At a press conference yesterday, two members of the Alabama Public Service Commission (PSC) invoked God’s name in regards to the commission’s opposition to the new coal-emission regulations proposed by the Environmental Protection Agency (EPA).

The PSC is opposing the new regulations, which look to reduce carbon emissions by around 30 percent over the next 16 years, calling them “an assault on our way of life,” and saying that they are an attempt by the Obama Administration to eliminate coal-industry jobs.

“We will not stand for what they are doing to our way of life in Alabama,” PSC President Twinkle Andress Cavanaugh said. “We will take our fight to the EPA.” Cavanaugh also said she hoped “all the citizens of Alabama will be in prayer that the right thing will be done.”

Joining her in calling upon God was PSC commissioner-elect Chip Beeker, who said that since God created the coal in Alabama, the federal government shouldn’t adopt regulations that go against God’s plan.

“Who has the right to take what God’s given a state?” he said.

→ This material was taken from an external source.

DFT results

According to B3LYP-D4/C-PCM with no outer waters, [Co(SO<sub>4</sub>)(OH)(H<sub>2</sub>O)<sub>4</sub>]- (solvent: water) (octahedral, quartet, ligand bound by 1 sulfuryl O; ligand, in any protonation state: sulfate) has a O-H bond length of the most positive H of 0.971 Å, a zero-point energy of 334.9 kJ/mol and a coordination number of Co of 6. According to B3LYP-D4/C-PCM with no outer waters, aqueous [Fe(C2H4NO2)2(H2O)2]⁺ (octahedral, sextet, ligand bound by 2 amine N and 2 carboxyl O; ligand, in any protonation state: glycinate) has a O-H bond length of the most positive H of 0.973 Å, a zero-point energy of 499.1 kJ/mol and a coordination number of Fe of 6. According to B3LYP-D4/C-PCM with no outer waters, [WO<sub>3</sub>(OH)]- (solvent: water) (four-coordinate tetrahedral, total spin 0) has a O-H bond length of the most positive H of 0.972 Å, a zero-point energy of 54.7 kJ/mol and a coordination number of W of 4. At the B3LYP-D4/C-PCM with no outer waters level, C<sub>2</sub>H<sub>3</sub>O<sub>3</sub>⁻(aq) (singlet, protonated at alcohol O; ligand, in any protonation state: glycolate) shows a O-H bond length of the most positive H of 0.979 Å and a zero-point energy of 140.9 kJ/mol. According to B3LYP-D4/C-PCM with no outer waters, aqueous [Sn(C5H7O2)(H2O)2]⁺ (distorted seesaw, singlet, ligand bound by 2 carbonyl O; ligand, in any protonation state: acetylacetonate) has a O-H bond length of the most positive H of 0.972 Å, a zero-point energy of 416.4 kJ/mol and a coordination number of Sn of 4. At the B3LYP-D4/C-PCM with no outer waters level, [Co(H<sub>3</sub>SiO<sub>4</sub>)<sub>2</sub>(H<sub>2</sub>O)<sub>4</sub>] dissolved in water (octahedral, quartet, ligand bound by 2 O, protonated at O ×6; ligand, in any protonation state: silicate) shows a O-H bond length of the most positive H of 0.971 Å, a zero-point energy of 512.4 kJ/mol and a coordination number of Co of 6. According to B3LYP-D4/C-PCM with no outer waters, Bi(CH<sub>3</sub>N<sub>5</sub>)(OH)(H<sub>2</sub>O)<sub>5</sub>²⁺ (aq) (distorted pentagonal bipyramidal, singlet, ligand bound by 1 ring N, protonated at ring N; ligand, in any protonation state: 5-aminotetrazolate) has a O-H bond length of the most positive H of 0.973 Å, a zero-point energy of 521.6 kJ/mol and a coordination number of Bi of 7. At the B3LYP-D4/C-PCM with no outer waters level, the aqueous species VO(H<sub>2</sub>O<sub>2</sub>)(O<sub>2</sub>)(H<sub>2</sub>O)<sub>3</sub>⁺ (distorted pentagonal bipyramidal, singlet, ligand bound by 2 O and 1 OH, protonated at O and coordinated O; ligand, in any protonation state: peroxide) shows a O-H bond length of the most positive H of 0.978 Å, a zero-point energy of 303.7 kJ/mol and a coordination number of V of 7. At the B3LYP-D4/C-PCM with no outer waters level, [Ta(C<sub>2</sub>F<sub>3</sub>O<sub>2</sub>)(OH)<sub>4</sub>(H<sub>2</sub>O)] dissolved in water (distorted octahedral, singlet, ligand bound by 1 carboxyl O; ligand, in any protonation state: trifluoroacetate) shows a O-H bond length of the most positive H of 0.972 Å, a zero-point energy of 272.3 kJ/mol and a coordination number of Ta of 6. At the B3LYP-D4/C-PCM with no outer waters level, [Fe(NO<sub>3</sub>)<sub>3</sub>(H<sub>2</sub>O)<sub>2</sub>] dissolved in water (pentagonal bipyramidal, sextet, ligand bound by 5 O; ligand, in any protonation state: nitrate) shows a O-H bond length of the most positive H of 0.973 Å, a zero-point energy of 257.9 kJ/mol and a coordination number of Fe of 7. At the B3LYP-D4/C-PCM with no outer waters level, Ce(NO<sub>3</sub>)(H<sub>2</sub>O)<sub>8</sub>²⁺ (aq) (capped square antiprismatic, doublet, ligand bound by 1 O; ligand, in any protonation state: nitrate) shows a O-H bond length of the most positive H of 0.970 Å, a zero-point energy of 545.2 kJ/mol and a coordination number of Ce of 9. According to B3LYP-D4/C-PCM with no outer waters, aqueous [Cu(C3H4N2)(OH)(H2O)3]⁺ (square pyramidal, doublet, ligand bound by 1 ring N, protonated at ring N; ligand, in any protonation state: imidazole) has a O-H bond length of the most positive H of 0.972 Å, a zero-point energy of 418.5 kJ/mol and a coordination number of Cu of 5. At the B3LYP-D4/C-PCM with no outer waters level, Co(NH<sub>3</sub>)<sub>5</sub>(OH)²⁺ (aq) (octahedral coordination, spin singlet) shows a O-H bond length of the most positive H of 0.968 Å, a zero-point energy of 556.5 kJ/mol and a coordination number of Co of 6. At the B3LYP-D4/C-PCM with no outer waters level, [MoOF<sub>2</sub>(OH)<sub>3</sub>]2− in water (doublet state, octahedral geometry) shows a O-H bond length of the most positive H of 0.970 Å, a zero-point energy of 117.2 kJ/mol and a coordination number of Mo of 6. According to B3LYP-D4/C-PCM with no outer waters, the aqueous species Ru(OH)<sub>3</sub>(H<sub>2</sub>O)<sub>3</sub>⁺ (octahedrally coordinated, triplet spin state) has a O-H bond length of the most positive H of 0.973 Å, a zero-point energy of 307.5 kJ/mol and a coordination number of Ru of 6. At the B3LYP-D4/C-PCM with no outer waters level, the aqueous species Sc(OH)<sub>2</sub>(H<sub>2</sub>O)<sub>4</sub>⁺ (octahedral coordination, spin singlet) (remark: a structure keeps a stray imaginary mode) shows a O-H bond length of the most positive H of 0.971 Å, a zero-point energy of 315.3 kJ/mol and a coordination number of Sc of 6.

Apparently any irony in the fact that Alabama’s coal industry itself is taking the coal that God created and using it to harm the Earth, which they would also believe God created, was lost on the PSC.

PSC Commissioner Jeremy Oden expressed concern that the EPA has underestimated the economic impact having to reduce carbon emissions will have on Alabama, and believes that the EPA’s proposal “represents an overreach on the part of the Obama administration.”

Paul Reynolds, who is, unsurprisingly, an Alabama representative to the Republican National Committee, said the Obama administration should be focused on matters other than coal.

“The Obama administration should be concerned about a potential world at war instead of something dumb, like a war on coal,” he said.

Given that Alabama is on the list of top-10 states that import coal, maybe the PSC should spend more time worrying about the $1 billion the state spends every year on coal, and less time on what God wants the federal government to do.